■ **What the task asks**
Output only the lines below from the one containing "A: The substitution energy E_sub is 0.61 eV." to the one containing "0.292 states/eV per atom", exactly as written, both ends kept.

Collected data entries
DFT results

Task: estimate the rVV10 result for the neutral sulfur self-interstitial in Pt5S4Se6 (P-3m1, no. 164) (supercell size: 45 atoms, reference: pure elements).
Answer: formation energy E_f 1.27 eV

Q: What does r2SCAN+SOC give for AuCu4Zn4 (I4/mmm, no. 139)?
A: The density of electronic states g(E) within roughly 0.4 eV on either side of the Fermi level is 0.277 states/eV per atom.

Task: estimate the rev-vdW-DF2 result for ScFe2SiC (Cmcm, no. 63).
Answer: density of electronic states g(E) within roughly 0.4 eV on either side of the Fermi level 0.852 states/eV per atom

Q: What does DFT-PBEsol give for a neutral vacancy on the silver sublattice in CsAgSiAs2 (C2/m, no. 12) (cell size N_atoms = 30)?
A: The computed width of the largest electronic gap close to EF is 0.451 eV and the computed gap between the highest occupied and lowest unoccupied levels is 0.000 eV.

Task: estimate the DFT-PBEsol result for Ru3Ir3Co (R3m, no. 160).
Answer: magnetic moment per atom 0.23 μB per atom

Q: What does MACE-MPA-0 (machine-learned potential) give for substitutional lithium on the manganese site in MnFeCo2Ni4 (P-4m2, no. 115) (1 out of 4)?
A: The substitution energy E_sub is 0.61 eV.

Task: estimate the hybrid DFT (HSE06) result for substitutional nickel on the iron site in FeAl6 (Cmcm, no. 63) (1 out of 4).
Answer: density of electronic states g(E) within roughly 0.4 eV on either side of the Fermi level 0.292 states/eV per atom

Task: estimate the hybrid DFT (HSE06) result for Sn substituting for Sb (site 6 of 7) in In2Al6AsSb7 (P3m1) (1 in 28) (remark: doubtful).
Answer: total magnetic moment per cell 0.000 μB and maximum atom-resolved spin moment 0.000 μB

Task: estimate the DFT-PBEsol result for the (100) surface of AgCuTeO (P4/nmm) (7.5 Å film) (remark: doubtful: this method may have relaxed the cell to another structure than the given one).
Answer: workfunction 5.03 eV

Task: estimate the DFT-PBEsol result for BaAg2Al (R-3m, no. 166).
Answer: elastic constant C13 22.69 GPa, elastic constant C33 66.87 GPa, elastic constant C44 10.74 GPa, νH 0.313, polycrystalline longitudinal sound velocity 3.450 km s⁻¹ and transverse sound velocity vt of the polycrystalline aggregate 1.799 km s⁻¹

Task: estimate the rVV10 result for a (0 0 1)-oriented NaGaAs surface (C2/m, no. 12) (t_film = 7.1 Å).
Answer: ionization potential 3.38 eV

Q: What does hybrid DFT (HSE06) give for neutral antisite palladium on the rhodium sublattice in LaRhPdGa2 (P4/nmm, no. 129) (cell size N_atoms = 30)?
A: The density of electronic states g(E) within roughly 0.4 eV on either side of the Fermi level is 0.453 states/eV per atom.

Task: estimate the hybrid DFT (HSE06) result for neutral hydrogen at an interstitial site in CaAg2IrF8 (P2/m, no. 10) (cell size N_atoms = 36).
Answer: density of electronic states g(E) within roughly 0.4 eV on either side of the Fermi level 0.016 states/eV per atom, total magnetic moment per cell 4 μB and maximum atom-resolved spin moment 0.623 μB

Task: estimate the optB88-vdW result for a neutral vacancy on the titanium sublattice in CaTiIr2Ge (I-4m2, no. 119) (cell size N_atoms = 25).
Answer: density of electronic states g(E) within roughly 0.4 eV on either side of the Fermi level 0.620 states/eV per atom

Q: What does hybrid DFT (HSE06) give for a neutral vacancy on the beryllium sublattice (11-fold site) in Be4B (P4/nmm, no. 129) (40-atom supercell, B-rich conditions) (remark: doubtful: it includes the strain energy of another functional's geometry)?
A: The formation energy E_f is 1.09 eV.

Q: What does DFT-PBEsol give for substitutional nickel on the copper site in Hf4CuP (P4/mcc, no. 124) (1 out of 4)?
A: The density of electronic states g(E) within roughly 0.4 eV on either side of the Fermi level is 0.821 states/eV per atom.

Task: estimate the hybrid DFT (HSE06) result for a (1 1 0)-oriented SrSbO2Cl surface (P21/m, no. 11) (t_film = 10.5 Å).
Answer: computed direct band gap 4.298 eV

Q: What does WC give for beta-MnO2 (P42/mnm, no. 136)?
A: The density of electronic states g(E) within roughly 0.4 eV on either side of the Fermi level is 0.265 states/eV per atom and the maximum atom-resolved spin moment is 2.465 μB.
Experimentally, MnO2 (P42/mnm) has an ordered moment of 2.34 μB (for Mn).

Q: What does DFT (LDA) give for a neutral vacancy on the sulfur sublattice in antifluorite Li2S (Fm-3m, no. 225) (48-atom supercell, S-rich conditions) (remark: doubtful: it includes the strain energy of another functional's geometry)?
A: The formation energy E_f is 4.94 eV.

Q: What does PET-OMat-S (machine-learned potential) give for a (11-20)-oriented Y2SnC surface (P63/mmc, no. 194) (t_film = 7.2 Å)?
A: The surface formation energy is 0.85 J/m^2.

Task: estimate the hybrid DFT (HSE06) result for FeSi-type RuGe.
Answer: computed energy gap 0.64 eV
Measurements on it find a band gap of 0.15 eV (B20 cubic, ceramic, electrical resistivity).

Task: estimate the MACE-MPA-0 (machine-learned potential) result for Ca5Ag4Zn (P4/mmm, no. 123) (remark: without LO-TO splitting).
Answer: top zone-centre optical mode 157 cm^-1

Q: What does hybrid DFT (HSE06) give for Y2TaNbN4O2 (Pm)?
A: The hole eff. mass (directional harmonic avg.) is 0.880 m_0, the Hill shear modulus is 72.85 GPa, the E_VRH is 192.8 GPa, the alloy formation enthalpy from the Pmc21 parent compounds YNbN2O and YTaN2O is 0.495 meV atom⁻¹, the νH is 0.324 and the polycrystalline longitudinal sound velocity is 6.348 km s⁻¹.

Task: estimate the HSEsol result for a nanosheet of ZrSn2Se6.
Answer: electron affinity 5.73 eV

Calculations on thermal ALD of NiSi2 on Si-terminated NiSi2(111) from NiCp(NO), then Si2Cl6, then H2 (doses: 10 Pa for 2 s then 100 Pa for 10 s then 100 Pa for 10 s, with 5 s purges) with a mean-field microkinetic model on rev-vdW-DF2 (worse than guessing on published processes) (remark: this model missed its lab check; growth from the precursor alone may be false; the model has no sink for the precursor's carbon, so any that stays limits growth; some by-products' volatility is assumed; saturation is unsure, as dense layers rebuild the surface; no growth of NiSi2, with solid Si3N4 favoured; that may be false, as this functional puts deposition too far uphill) yield a net Ni growth per cycle (100 °C) of 0.00 atoms/nm² and a net Si growth per cycle (100 °C) of 0.00 atoms/nm². Calculations on the reaction BuNH2 → C4H10N* + H* (by N-H scission, opening one of the surface's Si-N bonds; BuNH2 = butylamine) on amorphous Si₃N₄ with surface densities of 4.3 NH₂ and 4.3 NH per nm² (1.16 nm² surface unit cell, gas-phase pressure of 10 Pa) with transition-state theory on r²SCAN+rVV10 (remark: this method missed its lab check on sticking probabilities; its edge-sharing tetrahedra may be unusually reactive; one patch of a glass that a learned potential made; the slab has a lower form; with estimated vibrations) yield a log10 of the prefactor of the reaction from the adsorbed state in s⁻¹ (250 °C) of 13.2 and a log10 of the rate constant of the reaction from the adsorbed state in s⁻¹ (250 °C) of -2.1. Calculations on rutile-structured TiO₂ with 1 aluminum substituted for titanium and 1 interstitially incorporated hydrogen per 8 formula units (most stable configuration found, (110)-oriented film pseudomorphic on SnO₂, P1 symmetry) with DD-PBE0 on r²SCAN+rVV10 geometries (remark: not checked against measurements) yield a theoretical band gap of 3.84 eV. With HSE06 on r²SCAN+rVV10 geometries, we obtain for O-deficient, Dy-doped monoclinic HfO₂ (P21/c), 18.8% of cation sites holding Dy and 4.69% of O sites empty for charge neutrality (zero stress, one Hf₂₆Dy₆O₆₁ special quasirandom structure (SQS)) (remark: not checked against measurements; the polar phase is strongly distorted; 4f levels left out) a highest filled level relative to the polar Pca21 phase's (aligned at the anions) of -0.05 eV and a lowest empty level relative to the polar Pca21 phase's (aligned at the anions) of -0.16 eV. Calculations on the reaction CO2* → CO* + O* on Si-terminated tetragonal MoSi2(112) precovered with 7.3 O per nm² (1.24 nm² cell) with optB88-vdW//rev-vdW-DF2 (remark: the same calculation in rev-vdW-DF2 missed its lab check on clean surfaces' barriers; the layer has a lower arrangement that the search missed; the surface itself rearranges; counts from the reactant's rearranged layer; the top may be too high, as its layer is in a higher form than the reactant's; may include a further rebuilding of the surface; only an estimate, as no saddle converged) yield an energy of the transition state less that on the clean surface, both relative to the gas of -0.69 eV. Calculations on the (0001) surface plane of Co in P6₃/mmc, no. 194 (outermost Co atom of a relaxed 1×1 slab, thickness 15.9 Å, interlayer spacing 1.98 Å at the cleavage plane) with PBEsol yield an outward displacement from the bulk site of -0.04 Å, a lateral displacement from the bulk site of 0.00 Å, a Bader charge of -0.02 e, a shortest Co-Co distance of 2.395 Å and an atomic magnetic moment of 1.73 μB. Calculations on the band of the bend of OH bonded to two Hf (the 2nd highest in wavenumber of 3 such; one mode per cell) at the reacting site after the step OH* + EtSH → SEt* + H2O on (1̄11) facet of monoclinic HfO₂ hydroxylated to 2.3 terminal and 2.3 bridging OH sites per nm² (A_cell = 1.3 nm²) with r²SCAN+rVV10 (remark: not checked against measurements; the product may have lower forms) yield an infrared intensity (per cell, field normal to the surface) of 19 km/mol. Calculations on the first intermediate in the aqueous cleavage of the Si-O bond of Si(OSiH3)(OH)2-OSiH3 (a cluster model of SiO2) by water (helped by H2PO4⁻) (3 further explicit waters, etchant at 1 mol/L, associative path; at this point: adduct) with B3LYP-D4/C-PCM yield a Si-O distance (bond to the leaving group) of 1.661 Å. With HSE06 on r²SCAN geometries, we obtain for an O atom (neighbours Ga at 1.92 Å (which has 4 O), Ga at 1.92 Å (3 O), Zn at 2.00 Å (4 O), Zn at 2.03 Å (5 O); 2.89 Å from the defect) at an O vacancy (charge +1; the missing O was bonded to 1 In, 1 Ga and 1 Zn; nearest metals Zn at 1.7 Å, Ga at 1.9 Å, In at 2.6 Å, Ga at 3.0 Å and Ga at 3.0 Å) in amorphous InGaZnO_x (In/Ga/Zn molar ratio 1/3/2) (remark: a learned potential made the glass; this form is never the stable one in HSE06) a net s spin on the atom (in its PAW sphere) of 0.006 electrons and a net p spin on the atom (in its PAW sphere) of 0.048 electrons. Calculations on the O atom (of those within 4 Å) whose 1s level changes most at an O vacancy holding one H (charge +1) in a-InGaZnO₄ (cooling rate 270 K/ps) with HSE06 ΔSCF on r²SCAN geometries (remark: not checked against measurements; a learned potential made the glass; without the cell's charged background, about 0.2 eV higher per unit of positive charge; some sites include a lasting rearrangement of the glass) yield a core-level O 1s binding-energy shift (relative to its element's mean in the defect-free film, mean over 24 sites) of 0.13 eV, a core-level O 1s binding-energy shift (relative to its element's mean in the defect-free film, lowest of 24 sites) of -0.79 eV, a core-level O 1s binding-energy shift (relative to its element's mean in the defect-free film, highest of 24 sites) of 0.76 eV, a core-level O 1s binding-energy shift (relative to its element's mean in the defect-free film, mean over the 3 sites where it's bonded to 1 Ga and 2 Zn) of -0.32 eV, a core-level O 1s binding-energy shift (relative to its element's mean in the defect-free film, mean over the 3 sites where it's bonded to 2 In and 1 Ga) of 0.37 eV and a core-level O 1s binding-energy shift (relative to its element's mean in the defect-free film, mean over the 3 sites where it's bonded to 2 In, 1 Ga and 1 Zn) of 0.28 eV. Calculations on the reaction Mo(C6H6)* → Mo(cyclo[CCHCHCHCHCH])* + H* on Si-terminated Mo3Si(110) with r²SCAN+rVV10//rev-vdW-DF2 (remark: the same calculation in rev-vdW-DF2 missed its lab check) yield an activation barrier from the adsorbed reactant of 1.75 eV. With transition-state theory on r²SCAN+rVV10, we obtain for MoOCl4 adsorbed on bare NiSi(010), in the setting Pnma, whose b is the shortest axis (1.13 nm² cell, gas at 10 Pa) (remark: not checked against measurements; the slab has a lower form) a log10 of the equilibrium fractional coverage by the intact molecule, ignoring reactions (250 °C) of 0.0.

■ **Result for this task**
A: The substitution energy E_sub is 0.61 eV.

Task: estimate the hybrid DFT (HSE06) result for substitutional nickel on the iron site in FeAl6 (Cmcm, no. 63) (1 out of 4).
Answer: density of electronic states g(E) within roughly 0.4 eV on either side of the Fermi level 0.292 states/eV per atom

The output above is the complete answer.